Let $(R,\mathfrak m)$ be a Noetherian local ring.
Let $F,G$ be finitely generated free $R$-modules and $f:F\to G$ be an $R$-linear map such that $f(F)\subseteq \mathfrak m G$. Let $X$ be a finitely generated $R$-module, and let $\sigma : 0\to F \to A_{\alpha} \to X \to 0$ be a short exact sequence i.e. $[\sigma]\in \text{Ext}^1_R(X,F)$.
We have a following push-out diagram with $[\beta] \in \text{Ext}^1_R(X,G)$.
$$
\require{AMScd}
\begin{CD}
\sigma : 0 @>>> F @>>> A_\alpha @>>> X @>>> 0 \\
@. @VV{f}V @VVV @| \\
\beta : 0 @>>> G @>>> A_\beta @>>> X @>>> 0
\end{CD}
$$
My question is:
Must it be necessarily true that $[\beta] \in \mathfrak m \text{Ext}^1_R(X,G)$?
Some thoughts:
The answer is affirmative if $F\cong G\cong R$. Indeed, in this case, $f:R\to R$ must be given by multiplication by some $x\in R$. Since $f(F)\subseteq \mathfrak m G$, so $x\in \mathfrak m$. Then in $[\beta]=x[\alpha]\in \text{Ext}^1_R(X,R)$, hence $[\beta]\in x\text{Ext}^1_R(X,R)\subseteq \mathfrak m \text{Ext}^1_R(X,G)$.
$\newcommand\m{\mathfrak{m}}\newcommand\Ext{\operatorname{Ext}}$ The class $[\beta]$ is just $\Ext_R^1(X,f)([\sigma])$, so it is enough to see that since $f:F\to G$ lands in $\m G$ then $$\Ext_R^1(X,f):\Ext_R^1(X,F)\to\Ext_R^1(X,G)$$ lands in $\m\Ext_R^1(X,G)$.

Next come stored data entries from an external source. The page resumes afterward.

# Surrogate-model predictions (not simulated directly)

Calculations on NaHoPo₂ (R3̄m) with ML-r2SCAN+rVV10 yield a hole eff. mass of 0.4 m0.

With ML-r2SCAN, we obtain for Tl3AlBr2F6 (C2/m) a hole eff. mass of 1.1 m0.

Calculations on Sr₉CdO₁₀ (C2/m) with ML-r2SCAN yield a hole eff. mass of 3.0 m0.

With ML-r2SCAN, we obtain for Ag8TiTe6 (Pna21) a hole eff. mass of 0.9 m0.

With ML-r2SCAN+U, we obtain for Li7Nb2V2O20 (P-1) a hole eff. mass of 12 m0.

With ML-r2SCAN+rVV10, we obtain for Sr₅LuTlS₄O₃ (I4/mmm) a hole eff. mass of 0.5 m0.

Calculations on ZnMn2O4 (Cc) with ML-r2SCAN+U yield a hole eff. mass of 3.1 m0.

With an ML model of a calculation of effective masses (r2SCAN on HSE06's structure, without spin-orbit coupling), we obtain for NaZn₂BS₄ (Pna2₁) a ⟨mh*⟩ of 1.5 m0.

Calculations on InMnPdF₆ (Cm) with ML-r2SCAN+U+rVV10 yield a hole eff. mass of 4 m0.

With ML-r2SCAN, we obtain for ordered Ge₀.₄₃₇₅Si₀.₅₆₂₅ (Pm) a hole eff. mass of 0.27 m0.

Calculations on LiSr₂MnH₆ (Fm3̄m) with ML-r2SCAN yield a hole eff. mass of 15 m0.

Calculations on Cs5Na5Pa2O10 (C2/c) with ML-r2SCAN yield a hole eff. mass of 7 m0.

With ML-r2SCAN, we obtain for Ta₂O₅ (tantalum(V) oxide) (C2) a hole eff. mass of 2.3 m0.

Calculations on Rb₃YMgHg₃Se₇ (Cmcm) with ML-r2SCAN+rVV10 yield a hole eff. mass of 1.0 m0.

With ML-r2SCAN+rVV10, we obtain for Ag₆MgBr₈ (Fm3̄m) a hole eff. mass of 0.9 m0.

With ML-r2SCAN+rVV10, we obtain for YBiTe₂Br₇ (C2) a hole eff. mass of 5 m0.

As $f$ factors as a composition $F\to \m G\hookrightarrow G$, it is in fact enough to check that the inclusion $mG\hookrightarrow G$ induces a map $$\Ext_R^1(X,\m G)\to\Ext_R^1(X,G)$$ that lands in $\m\Ext_R^1(X,G)$. You can compute this map by using a projective resolution of $X$ by finitely generated free modules. Do that.